Effective Interaction of Electroweak-Interacting Dark Matter with Higgs Boson and Its Phenomenology

TL;DR

This paper investigates the interactions between electroweak-interacting fermionic dark matter and the Higgs boson, analyzing their phenomenology through effective Lagrangians, and evaluates experimental constraints and future testability.

Contribution

It constructs effective interactions for electroweak fermionic dark matter and assesses their phenomenological implications, including EDM, Higgs decay, and scattering cross sections.

Findings

Electron EDM imposes strong constraints on model parameters.

Higgs signal strength remains close to SM predictions for certain models.

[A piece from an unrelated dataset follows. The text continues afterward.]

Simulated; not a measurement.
{"material": "amorphous SiO₂/largely crystalline HfO₂ with an oxide layer of 75% Ta and 25% Be", "family": "dipole layers between amorphous silica and largely crystalline hafnia", "design": {"dopant": "Ta", "codopant": "Be", "share": 25}, "added_cations_1e14_per_cm2": {"Be": 1.81, "Ta": 5.44}, "method": "Learned potentials made this structure. NEP89 quenched the two films, and PET-MAD relaxed them, and then, with every mass set to 25 u, melted the middle of the stack at 5000 K, held it at 3200 K for 4.5 ps, cooled it to 1400 K in 9 ps and then to 100 K, and relaxed it. r²SCAN at 500 eV (PAW, Γ point, dipole correction) then relaxed it for up to 12 steps, towards 0.12 eV/Å. Atoms tagged 0 stayed where the potentials put them, and those tagged 2 moved as one body. The undoped stacks' and crystalline oxides' values were calculated beforehand in the DFT code, with the same PAW files. A threshold shift is the vacuum step of a blank, which is the same stack with a layer of HfO₂, less this stack's.", "check_against_measurements": "This method missed its check: for six elements, differences between mean shifts were 0.32 V off, where 0.25 was allowed and predicting no change gives 0.44. That supports a large change's direction, and not its size. The other quantities are unchecked. No measured shift was compared for Be.", "limits": "There is no silicon channel, gate metal or fixed charge, and the layer was put at the interface by hand. The potentials have no explicit long-range electrostatics. PET-MAD's energies favour large dipoles more than r²SCAN's do, so it probably exaggerates differences between layers. The slab's free faces can set its gap. The melt's height is fixed by an assumed volume for each oxide, which the added thickness mostly repeats.", "note": "This is one small glass. Its step scatters from glass to glass by 0.6 to 1.2 V, depending on the layer, so only the mean of many is a prediction. A state's shares are as the DFT code divides it among the atoms, and another division would give other shares.", "zero_of_the_shifts": "The blank only adds HfO₂ to HfO₂, which should shift nothing, yet its vacuum step lies 0.26 ± 0.05 V from that of the stack with no layer, for an unknown cause. So the zero of these shifts is unsure by about that much, and those from the blank were mostly more negative than the measured ones. This layer's mean shift is negative from the blank and positive from the stack with no layer, so the calculation doesn't show which way it moves a threshold.", "threshold_shift_of_all_cells_V": {"mean": -0.051, "standard_error": 0.069, "cells": 128, "mean_from_the_stack_with_no_layer": 0.214}, "r2SCAN": {"vacuum_step_hafnia_less_silica_eV": -0.274, "slab_gap_eV": 3.381, "highest_filled_state_shares": {"O": 0.95, "Si": 0.0, "Hf": 0.05, "Ta": 0.0, "Be": 0.0}, "lowest_empty_state_shares": {"O": 0.33, "Si": 0.01, "Hf": 0.03, "Ta": 0.63, "Be": 0.0}, "threshold_shift_V": -2.112, "largest_force_left_eV_per_angstrom": 0.058, "dopants": {"Be": {"effective_coordination_number": 2.91, "oxygen_bond_angstrom": 1.524, "share_of_its_oxygens_on_Si": 0.67, "share_of_its_oxygens_on_Hf": 0.33}, "Ta": {"effective_coordination_number": 4.78, "oxygen_bond_angstrom": 1.92, "share_of_its_oxygens_on_Si": 0.46, "share_of_its_oxygens_on_Hf": 0.46}}, "Si_O_Si_bridges": 40, "oxygens_on_one_Si": 16, "O_O_bonds": 0}, "structure_from_the_learned_potentials": {"cell_angstrom": [10.5, 10.5, 29.0], "elements": "O Si Si Si O O O Si O O O Si Si O Si O Si Si Si O Si O O Si O O O Si Si O O O O O Si O O Si O O Si O O O O Si O O Si O O O O Si O Si O O O Si Si O O Si O O O O O O O O Hf O O Hf O O O O Hf O O Hf Hf O Hf O O O Hf O Hf O O O O O Hf O Hf O O O Hf O O Hf O O Hf Hf O O Hf O O O O Hf Hf O O O O Hf O Hf O O Hf O O O Hf O O O Hf O Hf O O Hf Ta Ta O Be O O O Ta O O Ta Ta Ta O O O O O O O Be O O O O", "tags": "1110001111100100011011100101100111000101100000110010101100000111001000012121221112122112221111122121211122121111212222112211112222121122222211211111111111111111111111111", "positions_angstrom": [[4.312, 10.417, 11.07], [7.783, 7.8, 13.613], [6.614, 7.142, 9.073], [1.159, 3.825, 5.872], [6.919, 7.622, 5.888], [6.469, 1.469, 6.11], [3.761, 3.964, 9.729], [9.776, 2.617, 10.448], [1.242, 7.714, 13.539], [7.107, 0.26, 10.947], [4.725, 5.75, 11.282], [8.874, 3.632, 6.198], [10.361, 4.846, 8.373], [6.772, 7.503, 14.882], [3.841, 4.795, 5.676], [1.033, 4.197, 7.459], [7.846, 0.888, 6.787], [7.264, 1.413, 9.706], [3.328, 9.577, 10.097], [4.77, 3.497, 5.277], [8.475, 6.958, 11.057], [10.182, 1.064, 10.092], [3.413, 8.058, 10.714], [8.081, 8.376, 6.772], [1.217, 0.791, 8.109], [10.412, 3.915, 9.704], [1.856, 8.238, 7.29], [5.543, 0.894, 11.319], [0.591, 10.449, 9.318], [8.982, 2.022, 6.491], [10.392, 9.069, 8.742], [9.993, 6.336, 11.332], [5.864, 7.855, 10.346], [8.677, 8.521, 10.852], [2.26, 1.358, 7.006], [3.602, 4.779, 7.275], [3.718, 9.927, 8.5], [10.202, 3.214, 13.558], [2.317, 4.683, 5.084], [8.193, 2.649, 10.101], [3.667, 4.541, 11.23], [7.567, 8.204, 8.331], [1.594, 2.268, 5.858], [10.159, 4.002, 5.246], [4.715, 6.122, 5.355], [6.066, 3.047, 6.16], [7.636, 6.68, 12.428], [5.715, 1.855, 9.986], [0.318, 7.854, 7.766], [0.245, 6.421, 8.539], [1.786, 10.007, 10.32], [8.157, 9.908, 6.231], [2.224, 5.329, 11.579], [4.162, 3.597, 8.218], [10.015, 2.863, 12.002], [4.729, 7.359, 11.444], [7.372, 3.883, 5.636], [3.384, 2.216, 7.819], [7.768, 0.681, 8.372], [3.17, 9.232, 7.123], [5.41, 7.195, 6.364], [3.901, 3.384, 12.303], [7.718, 6.17, 9.826], [2.037, 8.148, 14.92], [5.585, 6.609, 7.88], [2.811, 0.039, 6.23], [5.588, 1.5, 12.771], [9.612, 7.793, 6.645], [8.996, 4.578, 7.52], [4.389, 8.449, 6.432], [5.712, 3.369, 7.732], [7.584, 9.284, 13.084], [4.17, 0.041, 23.487], [8.178, 5.253, 16.159], [5.642, 0.042, 22.102], [3.233, 0.035, 19.856], [2.877, 8.798, 23.86], [8.162, 7.04, 21.908], [4.17, 3.416, 17.8], [10.033, 7.606, 19.539], [0.638, 5.487, 18.412], [8.165, 3.541, 21.909], [1.808, 1.492, 16.547], [4.17, 3.541, 23.49], [6.754, 5.294, 22.394], [6.948, 8.546, 20.145], [3.213, 7.02, 19.896], [5.637, 7.042, 22.1], [0.071, 1.791, 23.91], [0.07, 8.792, 23.913], [5.608, 2.017, 18.491], [1.689, 5.413, 20.259], [0.665, 1.628, 18.466], [7.351, 7.484, 17.839], [4.528, 0.314, 17.992], [2.916, 0.042, 21.902], [5.318, 8.79, 23.916], [4.368, 8.709, 19.552], [9.422, 3.541, 23.491], [4.162, 1.252, 15.135], [1.503, 5.296, 22.388], [4.202, 1.91, 19.967], [1.43, 5.018, 16.658], [6.73, 2.149, 20.147], [1.507, 1.793, 22.387], [0.386, 7.044, 22.098], [2.89, 6.791, 15.233], [6.757, 1.791, 22.396], [4.184, 5.344, 19.627], [1.837, 8.825, 20.245], [3.139, 10.498, 16.385], [8.179, 6.934, 19.781], [5.642, 3.542, 22.103], [9.236, 5.152, 18.945], [1.506, 8.794, 22.386], [0.391, 0.043, 22.097], [0.068, 5.293, 23.913], [5.315, 5.293, 23.916], [1.444, 3.537, 18.622], [3.105, 3.66, 19.764], [9.42, 7.042, 23.49], [8.168, 0.035, 21.91], [9.576, 2.292, 19.387], [7.06, 0.264, 18.193], [7.185, 3.26, 17.772], [8.146, 3.556, 19.727], [2.914, 3.544, 21.906], [9.425, 0.039, 23.489], [8.128, 5.294, 23.864], [8.131, 1.794, 23.865], [0.728, 8.651, 18.348], [2.874, 5.298, 23.859], [7.414, 1.474, 15.839], [4.939, 8.72, 16.583], [6.755, 8.792, 22.393], [2.91, 7.051, 21.904], [0.389, 3.544, 22.098], [2.878, 1.794, 23.859], [4.167, 7.044, 23.488], [5.318, 1.791, 23.916], [6.011, 9.02, 18.396], [8.784, 3.345, 14.311], [8.128, 8.791, 23.866], [3.344, 4.81, 16.426], [4.796, 7.565, 15.085], [0.859, 6.141, 12.548], [10.156, 7.112, 17.096], [7.874, 9.524, 11.629], [1.731, 1.532, 20.219], [4.988, 5.996, 16.062], [9.979, 10.313, 18.208], [8.541, 0.375, 16.98], [2.066, 10.298, 18.254], [0.316, 4.771, 13.613], [7.632, 3.383, 15.813], [8.526, 7.104, 16.244], [4.59, 2.659, 14.026], [9.154, 7.376, 14.412], [3.316, 9.156, 14.67], [0.669, 2.189, 14.248], [2.091, 7.067, 18.245], [1.405, 8.979, 16.165], [7.08, 5.305, 20.31], [6.028, 3.584, 14.864], [0.614, 1.913, 15.708], [3.312, 3.826, 14.781], [4.847, 7.641, 13.034], [8.479, 9.258, 16.18], [9.821, 1.909, 16.633]]}, "structure_after_r2SCAN": {"cell_angstrom": [10.5, 10.5, 29.0], "elements": "O Si Si Si O O O Si O O O Si Si O Si O Si Si Si O Si O O Si O O O Si Si O O O O O Si O O Si O O Si O O O O Si O O Si O O O O Si O Si O O O Si Si O O Si O O O O O O O O Hf O O Hf O O O O Hf O O Hf Hf O Hf O O O Hf O Hf O O O O O Hf O Hf O O O Hf O O Hf O O Hf Hf O O Hf O O O O Hf Hf O O O O Hf O Hf O O Hf O O O Hf O O O Hf O Hf O O Hf Ta Ta O Be O O O Ta O O Ta Ta Ta O O O O O O O Be O O O O", "tags": "1110001111100100011011100101100111000101100000110010101100000111001000012121221112122112221111122121211122121111212222112211112222121122222211211111111111111111111111111", "positions_angstrom": [[4.319, 10.346, 11.07], [7.717, 7.713, 13.563], [6.619, 7.13, 9.061], [1.159, 3.825, 5.872], [6.919, 7.622, 5.888], [6.469, 1.469, 6.11], [3.725, 3.93, 9.717], [9.769, 2.6, 10.429], [1.177, 7.684, 13.438], [7.12, 0.194, 10.925], [4.724, 5.713, 11.212], [8.874, 3.632, 6.198], [10.361, 4.846, 8.373], [6.715, 7.417, 14.832], [3.841, 4.795, 5.676], [1.033, 4.197, 7.459], [7.846, 0.888, 6.787], [7.263, 1.378, 9.719], [3.322, 9.547, 10.083], [4.77, 3.497, 5.277], [8.457, 6.867, 11.042], [10.169, 1.048, 10.077], [3.398, 8.009, 10.633], [8.081, 8.376, 6.772], [1.217, 0.791, 8.109], [10.4, 3.886, 9.672], [1.856, 8.238, 7.29], [5.55, 0.821, 11.315], [0.592, 10.445, 9.315], [8.982, 2.022, 6.491], [10.392, 9.069, 8.742], [9.942, 6.185, 11.329], [5.866, 7.842, 10.324], [8.698, 8.426, 10.843], [2.26, 1.358, 7.006], [3.602, 4.779, 7.275], [3.718, 9.927, 8.5], [10.205, 3.156, 13.528], [2.317, 4.683, 5.084], [8.179, 2.621, 10.123], [3.666, 4.504, 11.221], [7.567, 8.204, 8.331], [1.594, 2.268, 5.858], [10.159, 4.002, 5.246], [4.715, 6.122, 5.355], [6.066, 3.047, 6.16], [7.553, 6.6, 12.368], [5.71, 1.798, 9.99], [0.318, 7.854, 7.766], [0.245, 6.421, 8.539], [1.79, 10.005, 10.312], [8.157, 9.908, 6.231], [2.222, 5.272, 11.588], [4.162, 3.597, 8.218], [10.061, 2.869, 11.958], [4.708, 7.318, 11.382], [7.372, 3.883, 5.636], [3.384, 2.216, 7.819], [7.768, 0.681, 8.372], [3.17, 9.232, 7.123], [5.41, 7.195, 6.364], [3.944, 3.334, 12.259], [7.705, 6.123, 9.779], [1.977, 8.08, 14.828], [5.585, 6.609, 7.88], [2.811, 0.039, 6.23], [5.602, 1.413, 12.766], [9.612, 7.793, 6.645], [8.996, 4.578, 7.52], [4.389, 8.449, 6.432], [5.712, 3.369, 7.732], [7.541, 9.197, 13.032], [4.094, -0.07, 23.383], [8.19, 5.125, 16.09], [5.566, -0.069, 21.998], [3.183, -0.068, 19.771], [2.801, 8.688, 23.755], [8.086, 6.929, 21.803], [4.103, 3.316, 17.696], [9.959, 7.498, 19.421], [0.57, 5.39, 18.314], [8.089, 3.43, 21.804], [1.759, 1.372, 16.465], [4.094, 3.431, 23.385], [6.678, 5.183, 22.289], [6.882, 8.441, 20.044], [3.135, 6.93, 19.794], [5.561, 6.932, 21.995], [-0.005, 1.68, 23.806], [-0.006, 8.682, 23.808], [5.545, 1.921, 18.391], [1.622, 5.319, 20.152], [0.618, 1.532, 18.376], [7.289, 7.379, 17.739], [4.504, 0.202, 17.917], [2.84, -0.068, 21.797], [5.242, 8.679, 23.811], [4.303, 8.604, 19.46], [9.346, 3.43, 23.386], [4.151, 1.162, 15.109], [1.427, 5.185, 22.284], [4.127, 1.814, 19.856], [1.358, 4.907, 16.562], [6.657, 2.044, 20.036], [1.431, 1.683, 22.282], [0.31, 6.934, 21.993], [2.809, 6.703, 15.115], [6.681, 1.681, 22.291], [4.1, 5.258, 19.48], [1.762, 8.714, 20.138], [3.107, 10.384, 16.319], [8.108, 6.82, 19.688], [5.566, 3.432, 21.998], [9.172, 5.051, 18.863], [1.43, 8.683, 22.281], [0.315, -0.068, 21.992], [-0.008, 5.182, 23.808], [5.239, 5.182, 23.811], [1.39, 3.437, 18.539], [3.043, 3.573, 19.67], [9.344, 6.931, 23.385], [8.092, -0.075, 21.805], [9.502, 2.201, 19.239], [7.028, 0.148, 18.092], [7.133, 3.157, 17.677], [8.076, 3.454, 19.638], [2.838, 3.433, 21.801], [9.348, -0.071, 23.384], [8.052, 5.183, 23.759], [8.055, 1.683, 23.76], [0.669, 8.552, 18.261], [2.798, 5.187, 23.754], [7.358, 1.352, 15.733], [4.854, 8.616, 16.514], [6.679, 8.681, 22.288], [2.834, 6.94, 21.799], [0.313, 3.433, 21.993], [2.802, 1.684, 23.754], [4.091, 6.933, 23.384], [5.242, 1.681, 23.811], [5.96, 8.921, 18.317], [8.751, 3.251, 14.206], [8.052, 8.68, 23.761], [3.277, 4.717, 16.36], [4.73, 7.481, 15.006], [0.826, 6.057, 12.544], [10.112, 7.016, 16.99], [7.881, 9.443, 11.596], [1.653, 1.406, 20.117], [4.913, 5.899, 15.954], [9.949, 10.234, 18.098], [8.497, 0.265, 16.883], [2.04, 10.178, 18.16], [0.327, 4.706, 13.65], [7.632, 3.247, 15.746], [8.474, 6.978, 16.166], [4.573, 2.573, 14.002], [9.096, 7.26, 14.323], [3.27, 9.07, 14.583], [0.665, 2.1, 14.174], [2.027, 6.969, 18.13], [1.35, 8.893, 16.077], [6.998, 5.197, 20.199], [6.009, 3.493, 14.826], [0.58, 1.813, 15.63], [3.267, 3.724, 14.721], [4.805, 7.599, 12.962], [8.466, 9.15, 16.089], [9.757, 1.837, 16.503]]}, "run_times": ["melt and quench of 2 cells with the learned potential PET-MAD, 64 runs (169 atoms): 2,091 to 5,476 s each on 4 vCPUs (AMD EPYC, Intel Xeon).", "r²SCAN relaxation, 128 runs (169 atoms): 141 to 1,250 s each on 16 vCPUs (AMD EPYC, Intel Xeon).", "HSE06 single point, 4 runs (169 atoms): 439 to 1,078 s each on 16 vCPUs (AMD EPYC, Intel Xeon)."]}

Nonzero hypercharge triplet fermions can cause 10-20% deviations in Higgs signal.

Abstract

We study phenomenology of electroweak-interacting fermionic dark matter (DM) with a mass of $\mathcal{O}(100)$ GeV. Constructing the effective Lagrangian that describes the interactions between the Higgs boson and the SU(2)$_L$ isospin multiplet fermion, we evaluate the electric dipole moment (EDM) of electron, the signal strength of Higgs boson decay to two photons and the spin-independent elastic-scattering cross section with proton. As representative cases, we consider the SU(2)$_L$ triplet fermions with zero/nonzero hypercharges and SU(2)$_L$ doublet fermion. It is found that the electron EDM gives stringent constraints on those model parameter spaces. In the cases of the triplet fermion with zero hypercharge and the doublet fermion, the Higgs signal strength does not deviate from the standard model prediction by more than a few % once the current DM direct detection constraint is taken into account, even if the CP violation is suppressed. On the contrary, $\mathcal{O}(10$-$20)$ % deviation may occur in the case of the triplet fermion with nonzero hypercharge. Our representative scenarios may be tested by the future experiments.